The D.C. Circuit below in Trans Union II and III considered a first amendment challenge to the FTC’s decision to require Trans Union to individually contact customers to get them to "opt in" before their names and addresses (regulated as "credit reports" but not the in fact the full report) could be used for targeted marketing. The Circuit Court determined that, because this Court had held in Dun & Bradstreet that credit reports were "private speech" of lesser first amendment value, that the FTC’s regulation would be subject to intermediate rather than full scrutiny. However, the "private speech" inquiry of Dun & Bradstreet is a throwback to days when only newsworthy speech was fully protected, and ought not to be expanded outside of its original context, a defamation case.

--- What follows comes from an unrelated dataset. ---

0.2994, 0.8688], ["O", 0.9905, 0.1708, 0.7664], ["Sc", 0.1053, 0.5886, 0.5438], ["O", 0.8997, 0.4462, 0.8056], ["O", 0.6389, 0.5975, 0.4839], ["O", 0.4123, 0.6862, 0.727], ["O", 0.9922, 0.5448, 0.8975], ["Sc", 0.4236, 0.0441, 0.8983], ["Sc", 0.8742, 0.0661, 0.5416], ["O", 0.8332, 0.9317, 0.67], ["Sc", 0.0996, 0.5359, 0.9469], ["O", 0.8873, 0.8723, 0.9793], ["Sc", 0.8307, 0.5857, 0.7886], ["Sc", 0.6708, 0.3461, 0.9258], ["O", 0.8341, 0.1384, 0.8299], ["O", 0.9961, 0.8843, 0.8918], ["O", 0.8632, 0.7257, 0.7467]]}, "structure_after_r2scan": {"lattice_angstrom": [[12.219, 0.0, 0.0], [0.0, 12.219, 0.0], [0.0, 0.0, 33.503]], "sites_fractional": [["In", 0.0143, 0.0064, 0.4439], ["In", 0.2273, 0.2464, 0.4569], ["In", 0.9603, 0.4891, 0.4561], ["In", 0.2384, 0.7435, 0.4728], ["In", 0.512, 0.0308, 0.4565], ["In", 0.7457, 0.2429, 0.4589], ["In", 0.5088, 0.5134, 0.4481], ["In", 0.7271, 0.7161, 0.4615], ["As", 0.1185, 0.3877, 0.4133], ["As", 0.3716, 0.1344, 0.4108], ["As", 0.1374, 0.8585, 0.4124], ["As", 0.3614, 0.6351, 0.4141], ["As", 0.6258, 0.3692, 0.4098], ["As", 0.8667, 0.1242, 0.4086], ["As", 0.6225, 0.8727, 0.4178], ["As", 0.8655, 0.6306, 0.4096], ["In", 0.0014, 0.2532, 0.3662], ["In", 0.2528, 0.9997, 0.3664], ["In", 0.0011, 0.7488, 0.3652], ["In", 0.25, 0.5018, 0.3658], ["In", 0.4991, 0.2495, 0.3643], ["In", 0.7442, 0.9924, 0.3657], ["In", 0.497, 0.7524, 0.3673], ["In", 0.7473, 0.4969, 0.3646], ["As", 0.125, 0.125, 0.3191], ["As", 0.375, 0.375, 0.3191], ["As", 0.125, 0.625, 0.3191], ["As", 0.375, 0.875, 0.3191], ["As", 0.625, 0.125, 0.3191], ["As", 0.875, 0.375, 0.3191], ["As", 0.625, 0.625, 0.3191], ["As", 0.875, 0.875, 0.3191], ["In", 0.0, 0.0, 0.2735], ["In", 0.25, 0.25, 0.2735], ["In", 0.0, 0.5, 0.2735], ["In", 0.25, 0.75, 0.2735], ["In", 0.5, 0.0, 0.2735], ["In", 0.75, 0.25, 0.2735], ["In", 0.5, 0.5, 0.2735], ["In", 0.75, 0.75, 0.2735], ["As", 0.125, 0.375, 0.2279], ["As", 0.375, 0.125, 0.2279], ["As", 0.125, 0.875, 0.2279], ["As", 0.375, 0.625, 0.2279], ["As", 0.625, 0.375, 0.2279], ["As", 0.875, 0.125, 0.2279], ["As", 0.625, 0.875, 0.2279], ["As", 0.875, 0.625, 0.2279], ["In", 0.0, 0.25, 0.1824], ["In", 0.25, 0.0, 0.1824], ["In", 0.0, 0.75, 0.1824], ["In", 0.25, 0.5, 0.1824], ["In", 0.5, 0.25, 0.1824], ["In", 0.75, 0.0, 0.1824], ["In", 0.5, 0.75, 0.1824], ["In", 0.75, 0.5, 0.1824], ["As", 0.125, 0.125, 0.1368], ["As", 0.375, 0.375, 0.1368], ["As", 0.125, 0.625, 0.1368], ["As", 0.375, 0.875, 0.1368], ["As", 0.625, 0.125, 0.1368], ["As", 0.875, 0.375, 0.1368], ["As", 0.625, 0.625, 0.1368], ["As", 0.875, 0.875, 0.1368], ["In", 0.0017, 0.0023, 0.088], ["In", 0.2526, 0.2474, 0.0908], ["In", 0.0074, 0.4922, 0.0902], ["In", 0.2523, 0.7474, 0.0893], ["In", 0.4949, 0.0053, 0.0911], ["In", 0.7452, 0.2559, 0.0871], ["In", 0.5096, 0.4909, 0.0927], ["In", 0.7493, 0.7499, 0.092], ["As", 0.1389, 0.3733, 0.0422], ["As", 0.3622, 0.1156, 0.043], ["As", 0.1385, 0.8813, 0.0417], ["As", 0.3944, 0.6222, 0.0482], ["As", 0.6038, 0.3661, 0.0394], ["As", 0.8833, 0.1407, 0.0392], ["As", 0.6176, 0.8739, 0.0473], ["As", 0.8721, 0.6187, 0.0464], ["In", 0.0338, 0.2495, 0.9879], ["In", 0.2354, 0.0197, 0.9821], ["In", 0.9978, 0.7519, 0.0066], ["In", 0.3049, 0.4739, 0.0017], ["In", 0.4604, 0.2176, 0.9831], ["In", 0.7624, 0.9864, 0.0071], ["In", 0.4944, 0.7541, 0.9968], ["In", 0.7083, 0.5322, 0.0055], ["O", 0.0998, 0.7345, 0.7538], ["Sc", 0.7839, 0.8816, 0.7227], ["O", 0.427, 0.2569, 0.649], ["O", 0.6236, 0.3362, 0.5562], ["O", 0.7925, 0.4789, 0.7333], ["O", 0.7978, 0.1991, 0.5193], ["O", 0.0065, 0.5208, 0.7372], ["O", 0.1823, 0.9991, 0.5541], ["Sc", 0.5677, 0.4633, 0.8459], ["O", 0.7793, 0.28, 0.775], ["O", 0.2205, 0.912, 0.6642], ["O", 0.2985, 0.4636, 0.6712], ["O", 0.2886, 0.8687, 0.7338], ["Sc", 0.2342, 0.7943, 0.7814], ["Sc", 0.8498, 0.6343, 0.5549], ["O", 0.6423, 0.297, 0.7076], ["Sc", 0.9033, 0.8388, 0.6285], ["O", 0.439, 0.9303, 0.6728], ["Sc", 0.3836, 0.4992, 0.7234], ["Sc", 0.3585, 0.077, 0.5459], ["Sc", 0.6986, 0.084, 0.9183], ["O", 0.9045, 0.3501, 0.5841], ["O", 0.7121, 0.2286, 0.8845], ["Sc", 0.4937, 0.3239, 0.5998], ["O", 0.1168, 0.7446, 0.5173], ["Sc", 0.8269, 0.527, 0.9068], ["Sc", 0.3604, 0.5697, 0.537], ["Sc", 0.5553, 0.9843, 0.712], ["O", 0.6662, 0.5284, 0.8013], ["Sc", 0.2403, 0.1478, 0.8496], ["Sc", 0.2885, 0.0275, 0.7036], ["O", 0.043, 0.3727, 0.9467], ["O", 0.4026, 0.3348, 0.74], ["O", 0.5802, 0.0982, 0.6689], ["O", 0.9559, 0.5459, 0.5152], ["O", 0.2253, 0.5032, 0.5154], ["O", 0.2132, 0.708, 0.6753], ["Sc", 0.1167, 0.6892, 0.6289], ["Sc", 0.0924, 0.0432, 0.7855], ["Sc", 0.3455, 0.3675, 0.8979], ["Sc", 0.2602, 0.2583, 0.6438], ["Sc", 0.8055, 0.3108, 0.835], ["O", 0.2836, 0.2042, 0.5162], ["Sc", 0.8326, 0.1119, 0.7678], ["O", 0.3998, 0.4945, 0.8596], ["O", 0.9899, 0.628, 0.5893], ["O", 0.2228, 0.6026, 0.9741], ["Sc", 0.0775, 0.3901, 0.8761], ["O", 0.0579, 0.0984, 0.6459], ["O", 0.6905, 0.9396, 0.9505], ["O", 0.9898, 0.7564, 0.6729], ["Sc", 0.9154, 0.3593, 0.7493], ["O", 0.8226, 0.6913, 0.9101], ["Sc", 0.7531, 0.7872, 0.9502], ["O", 0.2933, 0.9863, 0.866], ["O", 0.1353, 0.4885, 0.8314], ["O", 0.0805, 0.8472, 0.6054], ["O", 0.5734, 0.0552, 0.8814], ["Sc", 0.2548, 0.5806, 0.8577], ["Sc", 0.362, 0.552, 0.6246], ["Sc", 0.6364, 0.1654, 0.5413], ["O", 0.5851, 0.3256, 0.8143], ["O", 0.8741, 0.0685, 0.9201], ["O", 0.3629, 0.7276, 0.5157], ["O", 0.7237, 0.5432, 0.571], ["O", 0.4383, 0.9746, 0.5091], ["O", 0.0842, 0.3369, 0.6513], ["O", 0.8614, 0.364, 0.4753], ["O", 0.2991, 0.0935, 0.6408], ["O", 0.8964, 0.914, 0.5719], ["O", 0.8342, 0.4632, 0.6488], ["O", 0.1628, 0.9117, 0.9385], ["O", 0.4687, 0.6744, 0.6488], ["O", 0.5609, 0.5065, 0.722], ["Sc", 0.9321, 0.3105, 0.5271], ["Sc", 0.5991, 0.495, 0.5349], ["O", 0.3729, 0.3589, 0.9609], ["O", 0.4338, 0.0887, 0.7294], ["Sc", 0.7338, 0.1701, 0.6794], ["O", 0.2576, 0.6505, 0.8036], ["O", 0.0998, 0.4381, 0.5758], ["O", 0.2311, 0.2009, 0.7018], ["O", 0.6168, 0.196, 0.9553], ["Sc", 0.6864, 0.4667, 0.68], ["O", 0.1203, 0.0099, 0.7266], ["O", 0.7029, 0.0139, 0.5487], ["Sc", 0.4441, 0.8437, 0.5481], ["O", 0.369, 0.091, 0.9506], ["O", 0.7223, 0.4426, 0.8743], ["Sc", 0.6519, 0.3919, 0.7611], ["Sc", 0.1281, 0.5622, 0.7792], ["O", 0.4946, 0.5703, 0.5759], ["Sc", 0.9387, 0.1275, 0.8683], ["O", 0.3767, 0.8005, 0.9572], ["Sc", 0.9848, 0.466, 0.6184], ["O", 0.9302, 0.6849, 0.8267], ["Sc", 0.9161, 0.6089, 0.699], ["O", 0.5812, 0.79, 0.5716], ["O", 0.6234, 0.8277, 0.7215], ["Sc", 0.7466, 0.3703, 0.6027], ["Sc", 0.5552, 0.2132, 0.8577], ["O", 0.0823, 0.096, 0.9684], ["O", 0.486, 0.1568, 0.5751], ["O", 0.8822, 0.2082, 0.706], ["O", 0.9805, 0.1574, 0.5581], ["Sc", 0.455, 0.0542, 0.6303], ["O", 0.2458, 0.6227, 0.5913], ["O", 0.456, 0.4702, 0.5046], ["O", 0.2304, 0.4682, 0.7475], ["Sc", 0.7301, 0.8531, 0.5602], ["Sc", 0.2156, 0.353, 0.5493], ["O", 0.3895, 0.9529, 0.5862], ["O", 0.8978, 0.9364, 0.7666], ["O", 0.2205, 0.1582, 0.791], ["O", 0.5264, 0.3497, 0.8936], ["Sc", 0.618, 0.6547, 0.6106], ["O", 0.0488, 0.5568, 0.6621], ["O", 0.2076, 0.2883, 0.8756], ["O", 0.0785, 0.3192, 0.7331], ["O", 0.7433, 0.2211, 0.6239], ["Sc", 0.3548, 0.784, 0.6833], ["Sc", 0.2234, 0.7519, 0.9444], ["Sc", 0.2439, 0.2865, 0.7526], ["O", 0.7838, 0.7421, 0.6007], ["Sc", 0.1723, 0.9993, 0.6187], ["O", 0.6002, 0.4209, 0.6313], ["Sc", 0.4871, 0.2313, 0.7041], ["O", 0.9883, 0.9905, 0.5056], ["O", 0.184, 0.7296, 0.8847], ["O", 0.1172, 0.8809, 0.8108], ["O", 0.6488, 0.6815, 0.9767], ["O", 0.0448, 0.6972, 0.9501], ["O", 0.1812, 0.221, 0.5894], ["O", 0.7906, 0.7545, 0.5171], ["O", 0.0888, 0.2939, 0.5096], ["Sc", 0.0454, 0.1656, 0.7065], ["Sc", 0.131, 0.4487, 0.6956], ["Sc", 0.12, 0.8345, 0.7021],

Its application to Trans Union’s speech, which is truthful, is entirely inappropriate and, indeed, bizarre. Perhaps because the D.C. Circuit chose to rely on the confusing "private speech" doctrine, the D.C. Circuit failed to apply the "substantial interest" test it chose to employ with any sort of rigor. It might just as well have been applying a rational basis test. It failed to identify any concrete government interest in the regulations in question other than a general interest in privacy. Given that the question in the case was whether the government’s claimed interest in privacy is legitimate, given the protection the first amendment generally gives to truthful speech, the lower court’s reasoning was essentially circular. And it entirely failed to consider different types of regulation that would have served the government’s legitimate interests as well or better, particularly opt-out.

Because the D.C. Circuit’s analysis below was, frankly, defective, the question remains of whether the commercial speech doctrine would have served as a better framework for analysis. The speech in question — the communication of lists of names and addresses that fit certain criteria between businesses — is not itself advertising. It may be ultimately used in for-profit advertising, or in political speech, or for other purposes. So the applicability of the commercial speech doctrine is an open question. But in any case, the information Trans Union seeks to communicate here is valuable, not only to businesses but to consumers. And the regulation in question, because of the enormous expense and inconvenience of opt-in requirements, amounts to a virtual ban on the speech. This speech is thus an ideal candidate for heightened scrutiny, although it may be closely akin to commercial speech.